A spring 20cm long is stretched to 25cm by a load of 59N. What will be its length when stretched by 100N assuming that the elastic limit is not reached?

5cm/59N=X/100N solve for x.

To solve this problem, we can make use of Hooke's law, which states that the extension of a spring is directly proportional to the force applied to it. The equation for Hooke's law is given as:

F = k * ΔL

Where:
F is the force applied to the spring,
k is the spring constant,
ΔL is the change in length of the spring.

In this case, we are given the initial length of the spring (20cm), the load applied to the spring (59N), and we want to find the new length of the spring when the load is changed to 100N.

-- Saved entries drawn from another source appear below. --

Hf 3.993 5.385 2.963
Hf 2.042 3.599 4.508
Hf -6.015 5.385 4.484
Hf 2.042 7.171 4.508
Hf -1.229 3.59 4.839
Hf -1.229 7.18 4.839
As -3.299 1.788 4.915
As -3.307 5.385 4.916
Hf 6.826 5.385 4.854
As -3.299 8.983 4.915
As 0.582 1.795 5.861
As 0.576 5.385 5.869
As 0.582 8.975 5.861
Hf -4.574 3.574 6.617
Hf -4.574 7.196 6.617
Hf 3.491 5.385 6.67
Hf -1.831 1.795 7.28
Hf -1.835 5.385 7.287
Hf -1.831 8.975 7.28
Hf 0.903 3.588 7.923
Hf -7.179 5.385 7.902
Hf 0.903 7.183 7.923
As -4.304 5.385 8.601
As -4.227 1.809 8.713
As -4.227 8.962 8.713
As -0.324 5.385 9.641
As -0.378 1.807 9.653
Hf -10.487 5.385 9.713
As -0.378 8.963 9.653
Hf -2.454 3.65 9.767
Hf -2.454 7.12 9.767
Hf -5.708 3.608 10.047
Hf -5.708 7.163 10.047
Hf 2.367 5.385 10.077
H -2.744 5.385 10.749
Hf 0.422 3.596 11.624
Hf -7.643 5.385 11.601
Hf 0.422 7.175 11.624
Hf -4.168 1.803 12.103
Hf -4.155 5.385 12.114
Hf -4.168 8.967 12.103
As -10.15 5.385 12.388
As -2.061 3.543 12.452
As -2.061 7.228 12.452
As -6.109 3.593 12.978
As 1.955 5.385 12.995
As -6.109 7.178 12.978
Hf -0.896 1.778 14.143
Hf -8.948 3.607 14.122
Hf -0.899 5.385 14.125
Hf -11.706 5.385 14.556

One interstitial Al atom (AlAs24Hf42, net moment 2.2 μB), relaxed in r2SCAN with the lattice free:
67
Lattice="8.1055 5.4106 0.0122 -8.1055 5.4106 -0.0122 -3.7065 0 14.5481" pbc="T T T"
Hf -2.824 1.848 0.381
Hf -2.824 5.378 0.381
Hf -2.753 9.024 0.379
As 2.427 3.613 1.577
As -5.649 5.409 1.551
As 2.456 7.227 1.563
As 6.554 5.682 2.112
As -1.552 6.955 2.1
As -1.578 3.613 2.156
Hf 0.543 9.024 2.43
Hf 0.558 1.828 2.487
Hf 0.558 5.398 2.487
Hf -4.108 3.613 2.924
Hf 3.965 5.447 2.94
Hf -4.14 7.19 2.928
Al -2.127 9.024 3.068
Hf 2.047 3.613 4.507
Hf -6.068 5.391 4.497
Hf 2.038 7.246 4.51
Hf -1.258 3.613 4.83
Hf -1.238 0.034 4.876
As -3.346 1.817 4.91
As -3.346 5.41 4.91
Hf -1.238 7.192 4.876
As -3.438 9.024 5.069
As 0.574 1.815 5.836
As 0.574 5.411 5.836
As 0.574 9.024 5.885
Hf -4.605 3.613 6.649
Hf 3.471 5.458 6.681
Hf -4.634 7.179 6.669
Hf -1.856 1.835 7.278
Hf -1.856 5.391 7.278
Hf -1.848 9.024 7.281
Hf 0.884 3.613 7.906
Hf -7.219 5.424 7.901
Hf 0.886 7.213 7.913
As -4.268 1.82 8.724
As -4.268 5.406 8.724
As -4.271 9.024 8.705
As -0.374 1.814 9.627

First, we need to calculate the spring constant (k). We can do this by rearranging Hooke's law equation:

k = F / ΔL

Given F = 59N and ΔL = 25cm - 20cm = 5cm, we can substitute these values into the equation:

k = 59N / 5cm

k = 11.8 N/cm

Now that we have the spring constant (k), we can find the new length of the spring when the load is 100N. Let's call this length L:

100N = k * ΔL

We need to find ΔL, the change in length of the spring. Rearranging the equation:

ΔL = 100N / k

Substituting the value of k (11.8 N/cm):

ΔL = 100N / 11.8 N/cm

ΔL = 8.47 cm

To find the new length of the spring (L), we add the change in length (ΔL) to the original length of the spring (20cm):

L = 20cm + 8.47 cm

L ≈ 28.5 cm

Therefore, the length of the spring will be approximately 28.5 cm when stretched by 100N, assuming the elastic limit is not reached.